Table 9 AdaB-ForestPA-PWDM evaluation scores
Table 10 AdaB-ForestPA-PWDM Confusion Matrix

The AdaB-ForestPA-PWDM showed an excellent predictive strength with an accuracy score of 97.40% and a ROC score of 0.996. These scores indicate the massive categorization prowess of the model with respect to both classes without bias. The kappa score of 0.9473 also signifies that the predictive strength of this model was not made out of chance but of intensified learning of the input data by the model. The TP rate of 0.981 showed the great strength of the model in detecting the phishing website, likewise, the FP rate of 0.035 reflects the ability of the model to drastically abate the problem of false notification of legitimate website as a phishing website. Also, the f-measure value of 0.974 (having produced a precision score of 0.973 and recall score of 0.974) supports the high predictive capability of AdaB-ForestPA-PWDM to ascertain if a website is ether legitimate or phishing.

5 Discussion

In this section, the reported results of the results will be discussed. The discussion will compare the reported performance of this study among themselves and against existing methods was reviewed in the related work section. Table 11 provides a tabular comparative analysis of this study and the existing methods.

Table 11 Comparative Analysis of Existing Phishing Website Detection Model

As seen, Table 11 presents a tabular comparative analysis of the developed PWDMs of the study as well as with other reviewed related existing methods. Having implemented the ForestPA algorithm (i.e. both as a single classifier and with two (2) enhanced variations (1) Bagging and (2) Boosting methods), as the proposed PWDMs which were evaluated and reported, it is, therefore, necessary to discuss the results. Beforehand, it is important to comparatively analyse and discuss the PWDMs of this study. While the ForestPA-PWDM does not produce a sub-standard model on its own, without gainsaying the two (2) implemented meta-learner approaches produced better models when evaluated across all the performance evaluation metrics as depicted in Figs. 2 and 3.

Fig. 2
figure 2

Accuracies of the developed PWDMs of this study

Fig. 3
figure 3

Pictorial representation of some performance evaluate scores of all models

It is noteworthy to highlight that in the light of this study, machine learning algorithms are highly competent in ascertaining whether a website is either legitimate or phishing.
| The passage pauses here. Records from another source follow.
At the ML-r2SCAN+rVV10 level, amorphous Al53Sr25Bi14La8 oxide (remark: a learned potential made the glass) shows a density of 4.7 g/cm³.

At the ML-r2SCAN with hybrid band edges level, amorphous Si1O0.8N0.8 on SiGe3 (remark: a learned potential made the glass; this method failed a lab check) shows an electron barrier of 3.1 eV.

At the ML-HSE06 level, TlCr(SO4)2 [P-3] shows a predicted band gap of 4.9 eV.

At the ML-r2SCAN level, Lu2Th(GeN2)5 [Pmmm, orthorhombic] shows a predicted band gap of 1.6 eV.

At the ML-r2SCAN+rVV10 level, In5S5Cl [P21/m, monoclinic] shows a formation energy of -0.8 eV per atom.

According to ML-r2SCAN+U, RbSr2Cr2F11 [I4/mmm, tetragonal] has a shear modulus of 25 GPa.

According to ML-HSE06 with spin–orbit coupling, the interface of Al0.6875Ga0.3125Sb with InAs0.125P0.875, (110) orientation, at the in-plane lattice constant of In0.5Al0.5P (remark: this method failed a lab check) has an electron barrier from the first layer into the second of 0.0 eV.

At the ML-r2SCAN level, Ho on InGaAs2(001) shows an interface energy of -3.6 J/m².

Through this study, it is evident that the simple implementation of appropriate machine learning algorithms for a defined problem is better than implementing complex and or hybridized algorithms. Often time, the implementation of deep learning for finding solutions to some problem is inappropriate—as the case of this phishing website detection, where simple machine learning algorithms will outperform deep learning methods (as seen in Table 11) because deep learning methods mainly performs on big data with multi-dimensions and tens of thousands of instances. Also, the development of complex model through hybridization of various feature selection technique and various stand-alone machine learning algorithm by [14] produced an accuracy of 97% (values of other performance metrics were not reported) which extremely competes with of 97.404% accuracy. However, the computational cost of [14] high performing method puts it at loss against the AdaB-ForestPA-PWDM. More so, the problem of parametrization of each of the four (4) algorithms used by [14] model is yet another detriment as compared to this study’s AdaB-ForestPA-PWDM.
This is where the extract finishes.